The Top Tiger
I’m running Tiger (Mac OS 10.4.11) on my six-year-old PowerPC iMac. I want to upgrade my OS to as high as it can go and then upgrade some applications as well. I got a series of OS upgrades from apple.com/download, which I thought would take me from 10.4.11 up to 10.4.6. But unless I can get 10.4.2 installed, I have no hope of moving further. When I attempt to install 10.4.2, I get a message saying, “You can’t install Mac OS X Update on this volume. This volume does not meet the requirements for this upgrade.” Is the problem that I’m upgrading from 10.4.11 rather than 10.4.1? I don’t have 10.4.1 to go back to. Any wisdom, or am I stuck in a sinkhole?
You’re going to love this answer. Mac OS 10.4.11 is the highest version of Tiger, so your quest was accomplished before you even started. Blammo!

Tiger stopped at 10.4.11, so your only upgrade path from here is Leopard.
It seems the confusion is about version numbers. 10.4.11 doesn’t come between 10.4.1 and 10.4.2; software version numbers don’t work exactly like decimals in actual math. In math, 10.4.11 is between 10.4.1 and 10.4.2, but software versions ignore the rules of trailing decimal places and just go sequentially. Check out en.wikipedia.org/wiki/Mac_OS_X_Tiger for a list of Tiger versions and notice how 10.4.9 is followed by 10.4.10 and 10.4.11, the OS you’re running already.

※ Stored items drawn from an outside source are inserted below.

# Predictions of a model fitted to DFT for known or invented materials (not calculations)

aluminum tantalum yttrium boron oxide glass (Ta/(Al+Ta+Y+B) = 0.29, Y/(Al+Ta+Y+B) = 0.19, B/(Al+Ta+Y+B) = 0.1) was studied in ML-r2SCAN with HSE06's shift (remark: a learned potential made the glass; this method failed a lab check), where its estimated Tauc gap energy E_T equals 5.07 eV. Within ML-r2SCAN with HSE06's shift, amorphous Ga81Ti10Ta9 oxide (remark: a learned potential made the glass; this method failed a lab check) is found to have an estimated Tauc gap energy E_T of 4.18 eV. Within ML-r2SCAN with HSE06's shift, amorphous Te17Se83 (remark: a learned potential made the glass; this method failed a lab check) is found to have an estimated Tauc gap energy E_T of 1.13 eV. amorphous Te63La37 oxide was studied in ML-r2SCAN with HSE06's shift (remark: a learned potential made the glass; this method failed a lab check), where its estimated Tauc gap energy E_T equals 3.80 eV. SiAlZrON glass (26.9 at.% Si, 7.2 at.% Al, 1.8 at.% Zr, 56.5 at.% O and 7.7 at.% N) was studied in ML-r2SCAN with HSE06's shift (remark: a learned potential made the glass; this method failed a lab check), where its estimated Tauc gap energy E_T equals 5.26 eV. Te-S-Ge-Ga glass (25 at.% S, 21 at.% Ge and 18 at.% Ga, balance Te) was studied in ML-r2SCAN with HSE06's shift (remark: a learned potential made the glass; this method failed a lab check), where its estimated Tauc gap energy E_T equals 0.82 eV. Within ML-r2SCAN with HSE06's shift, amorphous Sb51Ga19Zn19Si11 oxide (remark: a learned potential made the glass; this method failed a lab check) is found to have an estimated Tauc gap energy E_T of 2.97 eV. amorphous Mg49Sb21In13Se17 was studied in ML-r2SCAN with HSE06's shift (remark: a learned potential made the glass; this method failed a lab check), where its estimated Tauc gap energy E_T equals 1.36 eV. Within ML-r2SCAN with HSE06's shift, As-S-La-Ga glass (30 at.% S, 21 at.% La and 12 at.% Ga, balance As) (remark: a learned potential made the glass; this method failed a lab check) is found to have an estimated Tauc gap energy E_T of 1.69 eV. Within ML-r2SCAN with HSE06's shift, boron indium aluminum titanium oxide glass (In/(B+In+Al+Ti) = 0.34, Al/(B+In+Al+Ti) = 0.24, Ti/(B+In+Al+Ti) = 0.06) (remark: a learned potential made the glass; this method failed a lab check) is found to have an estimated Tauc gap energy E_T of 4.03 eV. Within ML-r2SCAN with HSE06's shift, AlCaON glass (27 at.% Al, 18.7 at.% Ca, 44.5 at.% O and 9.8 at.% N) (remark: a learned potential made the glass; this method failed a lab check) is found to have an estimated Tauc gap energy E_T of 4.42 eV. Within ML-r2SCAN with HSE06's shift, amorphous Pb79Ti21 oxide (remark: a learned potential made the glass; this method failed a lab check) is found to have an estimated Tauc gap energy E_T of 2.93 eV.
Values estimated by a neural network for known or invented materials (not calculations).

lorándite TlAsS2 (001)/monoclinic Ga2Se3 (010) was studied in ML-r2SCAN+rVV10, where its shortest distance across equals 2.37 Å.

Fm-3m Xe(110) on Pm-3m LuMg(100) was studied in ML-r2SCAN+rVV10, where its shortest distance across equals 3.60 Å.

Learned estimates of DFT results:

According to ML-r2SCAN, tungsten containing dissolved bismuth at 650 kelvin has a free energy of grain boundary segregation of -2.3 eV.
At the ML-r2SCAN level, Ca in Mo at 800 K shows a free energy of grain boundary segregation of -1.4 eV.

So go ahead and delete those 10.4.2 through 10.4.6 updates--you’re beyond them already. Success. And also? If there really were Mac OS upgrades available for your iMac, they would’ve shown up automatically under Software Update in the Apple menu.
kaleberg
April 18, 2010 at 8:25pm
10.4.11 may not be good math, but it's pretty standard notation for outlining documents. Section 10.4.11 comes right after section 10.4.10 and right before 10.4.12. Section 10.4.11.1 is its first subsection followed by 10.4.11.2 and so on. That's why they make computer science majors take a few humanities courses.
frigmous
April 18, 2010 at 9:13am
While 10.4.11 and 10.4.6 are perfectly valid numbers in software versions, no version of math I've ever encountered allows for multiple decimal points. So what you were trying to say was that in math, .11 is between .1 and .2. 10.4.11 is simply not a valid number. 11 hundredths of 4 tenths? How would that even work?